What you need to do: Going by the mailing list thread on EDF tie-breaking below, please explain in one to three sentences why inconsistent tie breaks are not expected to affect worst-case analysis.

Excerpt provided:
>>>

[LITMUS^RT] Hash-Based Tie-Breaking for EDF

Tue Aug 21 00:10:42 CEST 2012

On Wed, Aug 15, 2012 at 5:58 PM, Jeremy Erickson <jerickso at cs.unc.edu> wrote:
> Comments to selected things inline.
>
>>
>>
>> > 2) For example, why not simply leave out tie breaks altogether (i.e.,
>> > remove the PID check)? Then the insertion order into the ready queue would
>> > create "arbitrary" tie breaks. While these tie breaks would not be
>> > necessarily consistent, I don't think this would affect worst-case analysis,
>> > which typically assumes that ties are broken against the job under analysis
>> > anyway.
>>
>> I like this idea and it is something I will consider.  Although, a
>> job's priority can change if it suspends (either for a lock or I/O).
>> This may be harmless, but I want to make sure that there aren't any
>> strange edge cases.  With regards to priority inheritance, I suppose
>> there would be no inheritance between jobs of equal deadlines.  Still,
>> suppose we have a self-suspension within a critical section.  Could an
>> inversion occur since the lock holder's priority would decrease due to
>> its suspension?  If there is an inversion, would it be bounded without
>> priority inheritance?

<<<

Exercise data:
>>>

Computed values

According to PBE+U, A-site-ordered perovskite Cu<sub>3</sub>Mn<sub>4</sub>ThO<sub>12</sub> has an energy of formation of -1.85 eV/atom.
At the PBEsol level, CoOsIr [P3m1] shows an energy of formation of 0.03 eV/atom.
At the r²SCAN level, Y<sub>2</sub>SnICl [P2/m] shows an energy of formation of -1.53 eV/atom.
According to r²SCAN, MnPdF5 [P-1] has an energy of formation of -2.18 eV/atom.
At the r²SCAN level, LiVO2 [Cm] (no spin) shows an energy of formation of -2.51 eV/atom.
According to r2SCAN+U, LiCuNiF6 [P42nm] has an energy of formation of -2.26 eV/atom.
At the r²SCAN level, BaPtIn<sub>4</sub> [Cmcm] shows an energy of formation of -0.62 eV/atom.
At the r2SCAN+rVV10 level, ZnIn2Se4 [P-42m] shows an energy of formation of -0.73 eV/atom.
According to r2SCAN+U, Fe<sub>2</sub>CrO<sub>3</sub>F<sub>3</sub> [P-1] has an energy of formation of -2.23 eV/atom.
According to r2SCAN+rVV10, CaZn<sub>2</sub>Bi<sub>2</sub> [P-3m1] has an energy of formation of -0.35 eV/atom.
At the PBE level, TbPt2B [#180] shows an energy of formation of -1.00 eV/atom.
According to r²SCAN, Sr<sub>2</sub>ScGaO<sub>5</sub> [Ima2] has an energy of formation of -3.08 eV/atom.
At the r2SCAN+rVV10 level, Li<sub>5</sub>Nd<sub>4</sub>C [I4mm] shows an energy of formation of 0.01 eV/atom.
At the r2SCAN+rVV10 level, Rb<sub>3</sub>Bi<sub>2</sub>Br<sub>9</sub> [P1] shows an energy of formation of -1.34 eV/atom.
According to r2SCAN+rVV10, KNi<sub>2</sub>AlO<sub>6</sub> [Cmcm] has an energy of formation of -1.79 eV/atom.
At the r²SCAN level, CsMnO<sub>4</sub> [I4<sub>1</sub>/amd] (spin-unpolarized) shows an energy of formation of -1.59 eV/atom.
At the r²SCAN level, Cd2Re6O3N9 [R3] shows an energy of formation of -0.31 eV/atom.
According to r2SCAN+D4, BiAu2Br5 [I4/m] has an energy of formation of -0.41 eV/atom.
According to r2SCAN+rVV10, Li<sub>2</sub>MnTeO<sub>6</sub> [P-31c] has an energy of formation of -1.87 eV/atom.
At the r²SCAN level, ZrBe<sub>2</sub> [P6/mmm] shows an energy of formation of -0.19 eV/atom.
At the PBEsol level, LiH<sub>6</sub>AsO<sub>6</sub> [P3] shows an energy of formation of -1.27 eV/atom.
At the PBE level, FeICl<sub>2</sub> [C2] shows an energy of formation of -0.60 eV/atom.
At the r2SCAN+rVV10 level, Tl<sub>2</sub>Al<sub>4</sub>Te<sub>9</sub> [P4/m] shows an energy of formation of -0.45 eV/atom.
According to r²SCAN, KRh<sub>2</sub>B<sub>2</sub> [Fddd] has an energy of formation of -0.24 eV/atom.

DFT results

- lithium sodium sulfate [I-4], same cell size and shape as NaLiSeO4: PBEsol (remark: without LO-TO splitting) maximum zone-center phonon frequency (no LO-TO splitting) 1072 cm^-1
- Cs2YbCl4 [I4/mmm], (001) in-plane biaxial strain of -0.75%: HSE06 (remark: without LO-TO splitting) maximum zone-center phonon frequency (no LO-TO splitting) 240 cm^-1
- CdAl2SeTe3 [P1], +1.5% uniaxial strain along [010]: PBEsol (remark: without LO-TO splitting) maximum zone-center phonon frequency (no LO-TO splitting) 343 cm^-1
- POF [P21]: HSE06+D3(BJ) (remark: without LO-TO splitting) maximum zone-center phonon frequency (no LO-TO splitting) 971 cm^-1
- M-type lutetium tantalate: PBEsol (remark: without LO-TO splitting) maximum zone-center phonon frequency (no LO-TO splitting) 808 cm^-1
- monoclinic yttrium oxide [C2/m], +2.25% uniaxial strain parallel to [100]: PBEsol (remark: without LO-TO splitting) maximum zone-center phonon frequency (no LO-TO splitting) 597 cm^-1; vs expt.: unstrained Y2O3 (Ia-3): highest zone-centre phonon = 592 cm⁻¹ (powder, Raman)
- Sn5Si2C [P3m1], pressure: 8 GPa: HSE06 (remark: without LO-TO splitting) maximum zone-center phonon frequency (no LO-TO splitting) 753 cm^-1
- Cd2OS [P3m1], at 1 GPa: PET-MAD-S 1.6 (machine-learned potential) (remark: without LO-TO splitting) maximum zone-center phonon frequency (no LO-TO splitting) 427 cm^-1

Calculations on Mg3Pd5 (space group Pbam) with r2SCAN yield a N_4d(EF) of Pd in states/(eV·Pd atom) of 0.16.

Calculations on Y₈SnAs₃Te₄ (space group R-3m) with r2SCAN+rVV10 yield a N_5p(EF) of Te in states/(eV·Te atom) of 0.079.

Calculations on CaAg₄In₂Ga (space group R-3m) with r2SCAN yield a N_3d(EF) of Ca in states/(eV·Ca atom) of 0.48, a N_4d(EF) of Ag in states/(eV·Ag atom) of 0.053, a N_5s(EF) of In in states/(eV·In atom) of 0.062, a N_5p(EF) of In in states/(eV·In atom) of 0.60, a N_4s(EF) of Ga in states/(eV·Ga atom) of 0.14 and a N_4p(EF) of Ga in states/(eV·Ga atom) of 0.31.

Calculations on NiCu₃Ga₂ (space group C2/m) with r2SCAN yield a N_3d(EF) of Ni in states/(eV·Ni atom) of 0.44, a N_3d(EF) of Cu in states/(eV·Cu atom) of 0.10, a N_4s(EF) of Ga in states/(eV·Ga atom) of 0.087 and a N_4p(EF) of Ga in states/(eV·Ga atom) of 0.31.

With r2SCAN, we obtain for Zr₂Mo₄In₃C₃ (space group C2/c) a N_4d(EF) of Zr in states/(eV·Zr atom) of 0.44, a N_4d(EF) of Mo in states/(eV·Mo atom) of 0.98, a N_5s(EF) of In in states/(eV·In atom) of 0.034, a N_5p(EF) of In in states/(eV·In atom) of 0.17 and a N_2p(EF) of C in states/(eV·C atom) of 0.11.

Calculations on Mg₂Nb₂Ir₃ (space group R-3m) with r2SCAN yield a N_4d(EF) of Nb in states/(eV·Nb atom) of 0.42 and a N_5d(EF) of Ir in states/(eV·Ir atom) of 0.23.

Calculations on VMnB4 (space group P6/mmm) with r2SCAN yield a N_3d(EF) of V in states/(eV·V atom) of 0.96, a N_3d(EF) of Mn in states/(eV·Mn atom) of 0.55 and a N_2p(EF) of B in states/(eV·B atom) of 0.061.

Calculations on YMg₂Zn₂ (space group I4/mmm) with r2SCAN yield a N_4d(EF) of Y in states/(eV·Y atom) of 1.35 and a N_3d(EF) of Zn in states/(eV·Zn atom) of 0.009.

Crystal & Space group & System & Theory & Remark & Result \\
\hline
Mn3WO6 & R-3 & -0.5% uniaxial strain along [11-20] & DFT-PBEsol & not the ground state; doubtful: the gap is so narrow that the bands may be inverted & m$_e$* 1.68 mₑ \\
TaRu & P4/mmm & at 12 GPa & PBEsol+DMFT & - & largest lasting magnetic moment of any d shell in the paramagnetic regime 0.088 Bohr magnetons; largest instantaneous d-electron local moment 1.491 Bohr magnetons; QP mass enhancement 1.072 \\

## TaNb3C2N2 [P3m1]
r²SCAN+rVV10 results
DOS near EF (about ±0.2 eV): 0.487 states/eV per atom

## Ir2Ni [Cmcm]
HSE06 results
Debye temperature ΘD from the average sound velocity: 427.4 K

## CO2 (carbon dioxide) [Pbcn], at 4 GPa
r²SCAN+D3(BJ) results
electron effective mass m*: 0.79 m₀

## Fe3AlN4 [R3m]
LDA results
remark: doubtful: it includes the strain energy of another functional's geometry
E_f: -0.7 eV/atom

<<<

Task solution: Worst-case analysis typically assumes that ties are broken against the job under analysis anyway. For that reason, the "arbitrary" tie breaks created by the insertion order into the ready queue are not thought to affect it, even though they would not necessarily be consistent.